Wednesday, February 06, 2013

Evolving a Quilt

When my niece Emily and Seb announced their wedding date, I knew I wanted to make them a quilt. I just didn't know what kind. I did know it would be nice to have signatures of their wedding guests, so I got yards of Kona Snow and researched some of the fabric pens available. After doing some testing, including running some test swatches through the laundry, Pentel's Gel Roller for Fabric in blue got the call.

At the wedding party, I set the fabric and pens out on a table. Jill had made a nice sign, and Seb's brothers Samuel and Simon made several announcements encouraging people to contribute. I'm not sure what all they said, but there was much more than just names: congratulations (in several languages), poems, jokes, drawings...

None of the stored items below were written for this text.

{"compound": "α-cristobalite SiO2(101) with 4.9 single silanols per nm²", "system": "band of the O-H stretch of hydrogen-bonded OH bonded to Si (the 3rd highest in wavenumber of 3 such; one mode per cell) at the reacting site after the step O-H* + Si(nPr)(OMe)3 → O-Si(nPr)(OMe)2* + MeOH, 1.6 nm² cell", "method": "r2SCAN+rVV10", "remark": "the product may have lower forms", "mean length of the bonds involved in the stretch [angstrom]": 0.984, "Cartesian harmonic force constant k coupling the two atoms along their bond [eV/Å²]": 38.8, "H-bond contact distance between H and O [angstrom]": 1.70}
{"compound": "clean 2×1-reconstructed Si(001) surface", "system": "band of the symmetric Si-H stretch of SiH2 bonded to C and Si (one mode per cell) at the reacting site after the step Si2H6(g) → Si2H5* + H* (at the two atoms of one dimer (bare Si and bare C)), 2.4 nm² cell", "method": "GGA-PBEsol", "remark": "the product may have lower forms", "mean length of the bonds involved in the stretch [angstrom]": 1.505}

Hf3CN2 (P2/m) by PET-OMAD-S (machine-learned potential) -> volume 11.6 Å³ per atom
ZrSnS<sub>2</sub>Se<sub>2</sub> (P-3m1, No. 164) by PBE+D3(BJ) -> volume 23.3 Å³ per atom
CaIrO3-type MgGeO<sub>3</sub> by PBEsol -> volume 9.2 Å³ per atom [lab value: MgGeO3 (C2/c): volume 10.88 Å³/atom (293 K, diffraction)]
ilmenite-type LiNbO<sub>3</sub> (R-3, No. 148), -1.2% biaxial strain parallel to (0001) by r²SCAN+D3(BJ) -> volume 10.7 Å³ per atom [lab value: unstrained LiNbO3 (R-3): volume 11.26 Å³/atom (diffraction)]
Ge<sub>2</sub>In<sub>2</sub>O<sub>5</sub> (P-3m1, No. 164) by r²SCAN+rVV10 -> volume 13.3 Å³ per atom
alpha-cristobalite GeO<sub>2</sub> (P4<sub>1</sub>2<sub>1</sub>2, No. 92) by MACE-MPA-0 (machine-learned potential) -> volume 16.1 Å³ per atom [lab value: GeO2 (P42/mnm): volume 9.22 Å³/atom (diffraction)]
VWO<sub>4</sub> (Cmmm, No. 65) by PBEsol (remark: not the ground state) -> volume 10.4 Å³ per atom
Y3Fe3Co10C2 (P6/mmm) by PBE -> volume 12.8 Å³ per atom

Computed values

crystal & symmetry & system & theory & remark & result \\
\hline
VSnS4 & Pmn21 & - & BEEF-vdW & - & net spin moment 0.15 μ_B/atom \\
MgVO3 & Cmcm & (110) surface, 14.0 Å film & HSE06 & - & electron affinity χ 2.22 eV \\
monoclinic Y$_{5}$ZrSb$_{6}$ & C2/m & - & HSE06 & - & DOS within ~0.4 eV of E$_{F}$ 0.236 states/eV per atom \\
hexagonal Ba$_{5}$Al$_{5}$P & P-6m2 & neutral phosphorus on the aluminum site (P$_{\mathrm{Al}}$) (6-fold site), 44 atoms/cell & PBEsol & - & DOS within ~0.4 eV of E$_{F}$ 0.458 states/eV per atom \\
monoclinic Bi$_{2}$Sb$_{4}$STe$_{8}$ & Cm & ultrathin sheet, 2-layer slab & rVV10 & - & calculated energy gap 0.35 eV \\
hexagonal Ca$_{2}$MgRh$_{3}$(10-10) slab & P6$_{3}$/mmc & 9.5-Å-thick slab & r²SCAN & - & surface energy σ 1.26 J m⁻² \\
rhombohedral RuNi$_{3}$Si$_{4}$ & R3 & antimony-on-silicon substitution (Sb$_{\mathrm{Si}}$) (next to 6 Ni, 1 Ru and 6 Si), 1/16 substitution & r²SCAN & - & lattice parameter along the a axis 6.395 Å; c 8.022 Å; doped-site bond distance d$_{avg}$, averaged over the 13 nearest neighbours 2.715 Å; volume change per atom 2.726 % \\
orthorhombic Ti$_{2}$CoNiSi$_{2}$ & Pmc2$_{1}$ & - & HSE03 & doubtful: the average over energy may be far from the value at the Fermi level itself, and can even change the other way & DOS within ~0.4 eV of E$_{F}$ 0.536 states/eV per atom \\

I brought it home and thought long and hard about what to do. The differing sizes of the patches, plus the different densities of writing within them, made me really struggle with what to do. I had some early ideas of doing a more or less traditional design, but I was starting to see more and more modern quilts on blogs and thought I should do a modern quilt for a modern couple. I came up with a rough design I really liked, but couldn’t figure out how to translate it into fabric. Plus when I cut apart the patches, it became apparent that they were too big and too varied for that design concept. (Maybe I’ll make it some day…)


I usually use Electric Quilt for playing with quilt designs, but it isn't all that useful in improvisational designs. Maybe some people don’t need to design an improvisational quilt at all, but I felt like I needed some structure before just sewing random pieces together. So I went back to graph paper, and roughed out the bones of the design. I also used it to estimate the finished size, and sketch in potential quilting designs. Once I had column sizes, I could start cutting the background fabric (Kona Olive) to go with the sig patches.


I wanted staggered rows to look like stacks of cards, arranging the patches to get a good distribution by how much writing was on each. I didn't want all the drawings clustered together, for example.


Here I'm getting the rows sewn together with olive background between them. It's looking a little blah though. I had several patches reserved for each background swath, and decided to border those in blues for a little extra punch.